Each of Garcia’s paintings is a fever dream in bold, sinuous strokes, full of teeth and ghosts, smoking pipes and cadaverous ladies. These are forms familiar to us, forms that were first born during war time, the Great Depression and the hangover of 1920s decadence. Those desaturated spectacles were made to appeal to adults and children alike, seductive to the eye, featuring characters that were violent and indestructible. There is still something playful and universally appealing about Garcia’s works, but her phantasms are individually not at all playful. They are grim, garish, predatory specters from the infancy of moving pictures, from a time that is as socially, politically and economically relevant as ever.
Ferguson’s inspirations reach back just a little further, pulled from the late 1800s especially, when European colonialism was peaking, science was beginning to undo superstition, terrestrial exploration was coming to (what was perceived in Europe and colonial America) its last frontiers, causing an ecumenical unraveling of longstanding ideas and cultures that were being reintegrated into each other in a motley, often volatile way. It was a time of ghastly and naive contradictions that in hindsight are abominable to some and romantic to others. Ferguson allows for both, bonding soldiers of imagined nations in tearful embraces, putting cryptic creatures in parlors and foyers, and putting humans on the edge of the wilderness with menacing forces on nature. He does so with exquisite technique and references to old masters, most notably in “Hunter,” which compositionally references Bruegel’s “The Hunters in Snow.” In Bruegel’s painting, the hunters are obviously the figures in the foreground trudging home. With Ferguson, the eponymous hunter is more open to interpretation.

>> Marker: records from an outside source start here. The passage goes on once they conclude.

neon–zirconium neutral-atom pair in isolation, lowest electronic state located, positive if the negative end points away from Zr / scalar-relativistic r2SCAN / electric dipole moment μ(r = 1.8 Å) -1.80 D / electric dipole moment μ(r = 2 Å) -1.87 D / electric dipole moment μ(r = 2.2 Å) -1.48 D / electric dipole moment μ(r = 2.4 Å) -1.17 D / electric dipole moment μ(r = 2.6 Å) -0.90 D / electric dipole moment μ(r = 2.8 Å) -0.67 D
gaseous NbO(OMe)2, name: dimethoxooxoniobium / ωB97M-V without VV10//ωB97X-D3(BJ) / permanent dipole moment 2.48 D
gaseous TaI4 / ωB97X-D3(BJ) / total dipole moment 0.01 D
gallium–antimony neutral-atom pair in isolation, lowest electronic state located, positive if the negative end points away from Sb / scalar-relativistic r2SCAN / electric dipole moment μ(r = 0.3 Å) -0.63 D / electric dipole moment μ(r = 0.35 Å) -0.94 D / electric dipole moment μ(r = 0.4 Å) -1.88 D / electric dipole moment μ(r = 0.45 Å) 0.62 D / electric dipole moment μ(r = 0.5 Å) -1.42 D / electric dipole moment μ(r = 0.6 Å) -2.70 D
gaseous Al(CH2CHCH2)(C2H5)2 / ωB97X-D3(BJ) / total dipole moment 0.60 D
gaseous BMeBr2, name: dibromo(methyl)borane / ωB97M-V without VV10//ωB97X-D3(BJ) / permanent dipole moment 1.37 D
krypton–gold neutral-atom pair in isolation, lowest electronic state located, positive if the negative end points away from Au / scalar-relativistic r2SCAN / electric dipole moment μ(r = 0.35 Å) -2.56 D / electric dipole moment μ(r = 0.4 Å) -3.02 D / electric dipole moment μ(r = 0.45 Å) -1.05 D / electric dipole moment μ(r = 0.5 Å) 2.71 D / electric dipole moment μ(r = 0.6 Å) 0.18 D / electric dipole moment μ(r = 0.7 Å) -1.76 D
gaseous Mo(CO)2, name: dicarbonylmolybdenum / ωB97M-V without VV10//ωB97X-D3(BJ) (remark: a ground state's spin is unsure) / permanent dipole moment 5.92 D
gaseous Y(OMe), name: methoxoyttrium / ωB97M-V without VV10//ωB97X-D3(BJ) / permanent dipole moment 0.49 D
gaseous CF2CCHCCF / PBE0-D3(BJ) / total dipole moment 1.62 D / HOMO energy -7.76 eV / calculated HOMO/LUMO gap, ΔE(H-L) 6.05 eV / E<sub>ZPE</sub> 116.8 kJ/mol / absolute entropy at 298 K and standard pressure 362 J/(mol K)
gaseous MoO2HBr / PBE0-D3(BJ) / permanent dipole moment 1.68 D / HOMO level -9.42 eV / calculated HOMO-LUMO separation 5.58 eV / vibrational zero-point energy 37.7 kJ/mol / S°_298 326 J/(mol K) / wavenumber of the strongest IR-active mode in the harmonic approximation 1035 1/cm
gaseous MeNO2, name: nitromethane / ωB97M-V without VV10//ωB97X-D3(BJ) / permanent dipole moment 3.62 D / electronic contribution to the mean static polarizability 4.78 Å3
gaseous Mo(OtBu)5 / PBE0-D3(BJ) / permanent dipole moment 1.94 D / HOMO level -5.24 eV / calculated HOMO-LUMO separation 3.40 eV / vibrational zero-point energy 1653.1 kJ/mol / S°_298 883 J/(mol K) / wavenumber of the strongest IR-active mode in the harmonic approximation 972 1/cm
sulfur–calcium neutral-atom pair in isolation, lowest electronic state located, positive if the negative end points away from Ca / scalar-relativistic r2SCAN / electric dipole moment μ(r = 1 Å) 1.61 D / electric dipole moment μ(r = 1.1 Å) 1.73 D / electric dipole moment μ(r = 1.2 Å) 1.29 D / electric dipole moment μ(r = 1.3 Å) -0.78 D / electric dipole moment μ(r = 1.4 Å) 0.90 D / electric dipole moment μ(r = 1.5 Å) 1.82 D
gaseous GaEt3(SMe2) / PBE0-D3(BJ) / permanent dipole moment 3.38 D / HOMO level -6.32 eV / calculated HOMO-LUMO separation 5.97 eV / vibrational zero-point energy 713.0 kJ/mol / S°_298 560 J/(mol K) / wavenumber of the strongest IR-active mode in the harmonic approximation 3019 1/cm
gaseous SiH2F2 / PBE0-D3(BJ) / total dipole moment 1.51 D / HOMO energy -9.91 eV / calculated HOMO/LUMO gap, ΔE(H-L) 9.74 eV / E<sub>ZPE</sub> 59.9 kJ/mol / absolute entropy at 298 K and standard pressure 263 J/(mol K)
helium–rubidium neutral-atom pair in isolation, lowest electronic state located, positive if the negative end points away from Rb / scalar-relativistic r2SCAN / electric dipole moment μ(r = 0.07 Å) 0.93 D / electric dipole moment μ(r = 0.1 Å) 0.87 D / electric dipole moment μ(r = 0.125 Å) 0.71 D / electric dipole moment μ(r = 0.15 Å) 0.57 D / electric dipole moment μ(r = 0.2 Å) 0.56 D / electric dipole moment μ(r = 0.25 Å) 0.71 D
sodium–calcium neutral-atom pair in isolation, lowest electronic state located, positive if the negative end points away from Ca / scalar-relativistic r2SCAN / electric dipole moment μ(r = 0.125 Å) -1.85 D / electric dipole moment μ(r = 0.15 Å) -2.40 D / electric dipole moment μ(r = 0.2 Å) -3.23 D / electric dipole moment μ(r = 0.25 Å) 2.73 D / electric dipole moment μ(r = 0.3 Å) 1.25 D / electric dipole moment μ(r = 0.35 Å) 0.32 D
gaseous Al2I6, from the crystal with space group P21/c, 2 formula units per primitive cell / rev-vdW-DF2 / permanent dipole moment 0.65 D / lowest normal-mode frequency (harmonic) 8 1/cm / Al-I bond length (avg.) 2.584 angstrom
gaseous Zn(CH2)(CH3) / ωB97X-D3(BJ) / total dipole moment 0.07 D
boron–potassium neutral-atom pair in isolation, lowest electronic state located, positive if the negative end points away from K / scalar-relativistic r2SCAN / electric dipole moment μ(r = 0.7 Å) 2.90 D / electric dipole moment μ(r = 0.8 Å) 3.42 D / electric dipole moment μ(r = 0.9 Å) 4.13 D / electric dipole moment μ(r = 1 Å) 4.88 D / electric dipole moment μ(r = 1.1 Å) 5.58 D / electric dipole moment μ(r = 1.2 Å) 6.15 D
gaseous Zn(SiHCl2)Cl / ωB97X-D3(BJ) / total dipole moment 1.42 D
gaseous InBr3(C2H4), name: tribromo(ethylene)indium / ωB97M-V without VV10//ωB97X-D3(BJ) / permanent dipole moment 3.78 D
gaseous ZrCl3 / ωB97X-D3(BJ) / total dipole moment 0.01 D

The periods referenced by Garcia and Ferguson (and many other painters categorized as Pop Surrealists) were notably periods when art was being rapidly redefined by secessionist movements, the avant-garde and popular entertainment. The effect that all of this had on the arts, the formation of image culture and aesthetic theories and therefore all media and the ways we communicate—the continuing ripples of these periods cannot be understated. (Not incidentally, it is a bit of history repeating when Pop Surrealism is dismissed by established tastemakers and critics, much as those earlier (now canon) art movements were dismissed as crass and amateurish.)
This ongoing evolution and the problems of modernity that are no where nearer to being solved are ripe for exploration and Garcia and Ferguson prove there is no one way to do it. Both show a gallows humor—turning the propaganda of colonialism into cheeky, surreal lampoons or taking the cheeky, surreal world of early cartoons and turning them into hallucinatory, ghoulish visions—and both do it with distinct and expert craft. It’s one-two punch to the eyes and worth checking out before it closes.
Both shows are on display through April 26 at Roq La Rue.